The spending constraints recently voted in by Premier League clubs are essentially designed prevent club debts by tackling escalating wage costs. Against this background it is interesting to combine the Cann Table with a scaled table of wage costs.  The result is the attached chart:


The right two columns represent the current league table drawn to scale.  The wage costs (shown in the two left columns) are based on either, recently published wage costs for the 2011/12 season, or, where not available, an estimate of the wage bill. 

The wage costs are highly polarised with Man City spending £200m on wages, whereas clubs like Swansea spend only around £35m. Manchester City's (and Chelsea's) spending generates a stretched table with only a few high wage-paying clubs at the top, but most of the clubs paying broadly similar wages around the lower part of the table.
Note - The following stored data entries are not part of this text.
Simulation summary

Crystal & Space group & Case & Method & Remark & Result \\
\hline
gas-phase reaction SiEt → Si + Et & - & - & a collision-limit estimate on ωB97M(2)//PBE0-D3(BJ) & not checked against measurements & log10 of an upper bound on the high-pressure rate constant in s⁻¹ (200 °C) -13.3; log10 of an upper bound on the high-pressure rate constant in s⁻¹ (300 °C) -8.0; log10 of an upper bound on the high-pressure rate constant in s⁻¹ (400 °C) -4.4 \\
reaction AlH3(N(CH3)3)* → AlH3* + N(CH3)3* on Al-terminated θ-CuAl2(001) & - & - & harmonic transition-state theory on optB88-vdW//rev-vdW-DF2 & the same calculation in rev-vdW-DF2 missed its lab check on barriers & log10 of the forward rate constant in s⁻¹ (200 °C) 5.8; log10 of the forward rate constant in s⁻¹ (300 °C) 7.2; log10 of the forward rate constant in s⁻¹ (400 °C) 8.2; log10 of the backward rate constant in s⁻¹ (300 °C, per site at unit coverages) 8.7; log10 of the reaction probability per collision from the gas (300 °C) 0.0 \\
BeO (wurtzite), Mg content 4.17% of cation sites & - & stress-free, one quasi-random Be46Mg2O48 cell & DFT-PBEsol & not checked against measurements & electromechanical coupling kt² 1.0 % \\
SiOCH, modeled as methylated amorphous SiO$_{2}$ with 2.8 Si-CH$_{3}$ and 1.4 OH per nm² & - & reaction C2F3O2* + H* → CF3COOH at a full inhibitor layer of CF3COOH (bound by CF3COOH + OH* → C2O2F3* + H2O; 0.7 per nm²), 1.45 nm² cell & optB88-vdW//r²SCAN+rVV10 & r2SCAN+rVV10 missed its lab check on layers' densities and losses; from a constrained structure, not a true saddle; one patch of a glass that a learned potential made; the products lie above the transition state; the saddle may be that of another motion; the slab may have a lower form & activation barrier 3.81 eV \\
interstitial molecular H$_{2}$ in amorphous In-Ga-Zn-O with In:Ga:Zn of 2:1:2 & - & mean over sites beside voids & DFT-r2SCAN & a learned potential made the glass; not checked against measurements & lowest single-hop barrier (charge 0, from H2 to one H on metal and a hydroxyl) 0.41 eV; lowest single-hop barrier (charge 0, H2 moves to another place) 0.73 eV \\
Sc:GaN (layered hexagonal, held planar, 33.3 cat.% Sc, full dopant columns along [0001]) & - & stress-free, Ga32Sc16N48 cell & HSE06 on r²SCAN+rVV10 geometries & not checked against measurements & energy relative to the wurtzite phase 220.5 meV per formula unit \\
cubic Ag & Fm$\bar{3}$m & Ag-site Pd at the (111) ISF, relative to its site in the bulk & r²SCAN (VASP) & not checked against measurements & site energy (1.2 Å from the fault's middle, in hexagonal stacking) 0.020 eV; site energy (3.6 Å from the fault's middle, in cubic stacking) 0.006 eV; site energy (5.9 Å from the fault's middle, in cubic stacking) -0.001 eV; site energy (10.7 Å from the fault's middle, in cubic stacking) 0.000 eV \\
monoclinic Ga$_{2}$O$_{3}$ & - & $\mathrm{Na_{Ga}}$ center, in its lowest form at each charge & DFT-HSE06 & the supercell may bias an open shell's anisotropy; a charge isn't stable at this strain; not checked against measurements & transition level above the valence band top at -2% biaxial strain in the (001) plane (-1/-2) 1.404 eV; transition level above the valence band top at -1% strain under uniaxial stress along [100] (-1/-2) 1.413 eV \\
polar orthorhombic (Pca21) HfO$_{2}$ with La on 3.12% of the cation sites and Ta on 3.12% of the cation sites & - & stress-free, one quasi-random Hf30LaTaO64 cell & r²SCAN+rVV10 & - & effective coordination number of La 6.8; mean bond length of La 2.360 Å; effective coordination number of Hf 6.7; mean bond length of Hf 2.132 Å; effective coordination number of Ta 6.6; mean bond length of Ta 2.048 Å \\
first intermediate in the aqueous cleavage of the Si-O bond of SiF3-OSi(OSiH3)3 (a cluster model of SiO2) by water & - & 3 further explicit waters, in pure water, associative path; at this point: adduct & ωB97M-V/SMD//B3LYP-D4 & - & Si-O Wiberg bond order (bond to the leaving group) 0.68; intrinsic atomic orbital charge on the central Si 2.03 e; intrinsic atomic orbital charge on the leaving O -1.02 e \\
gaseous Fe(CO)3(SMe2) & - & name: tricarbonyl(dimethyl sulfide)iron & ωB97M-V//ωB97X-D3(BJ) & not checked against measurements; a ground state's spin is unsure; spin-contaminated & vertical electron affinity 0.54 eV \\
orthorhombic Si$_{2}$N$_{2}$O & Cmc2$_{1}$ & $\mathrm{O_{N}}$ center, in its lowest form at each charge & DD-r²SCAN & not checked against measurements & lowest principal value of the elastic dipole (positive if it expands the crystal) (charge -1, Fermi level at the valence band top) -10.3 eV; middle principal value of the elastic dipole (positive if it expands the crystal) (charge -1, Fermi level at the valence band top) 2.6 eV; highest principal value of the elastic dipole (positive if it expands the crystal) (charge -1, Fermi level at the valence band top) 12.0 eV \\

The green and red lines show the clubs that have significantly over-performed (green line) or under-performed (red line) against their wages expenditure.  Looking at the clubs who have most over-performed, we see:

  • Man Utd, Tottenham, Swansea, Everton, West Brom, Stoke, Norwich and Southampton

The  stretching of the wages table has the effect of somewhat over-emphasising the achievements of the lower teams in the league table - however by any standards, these teams have all had a rather good season. 

There are six teams that the table suggests have under-performed given the resources at their disposal:

  • Man City, Chelsea, Arsenal, Liverpool, Villa and QPR

Interestingly, these are the teams where the managers have probably been under most pressure this season.

It is not a perfect model by any means but does articulate the concept that performance expectation is driven by the amount of money a club spends on wages - when a club's league performance falls below this level, the sack-race odds shorten. When the team over-performs compared to their wage-bill, they are often the ones where the managers receive the media plaudits (e.g. Moyes, Laudrup, Villas-Boas and even Ferguson).

We can expect City and Chelsea's spending to be reigned-in as FFP and the PL spending constraints bite. We should start to see the wages element of the chart become less stretched.  One of the risks of the new rules is that Manchester United might take over Manchester City's role as the high spenders in the division. A high wage budget in the hands of a manager who can consistently get the maximum performance from the expenditure, could result in a Premier League procession.

But as the chart shows, there is a distinct difference between having a high wage bill and having a manager who knows what to do with the funds.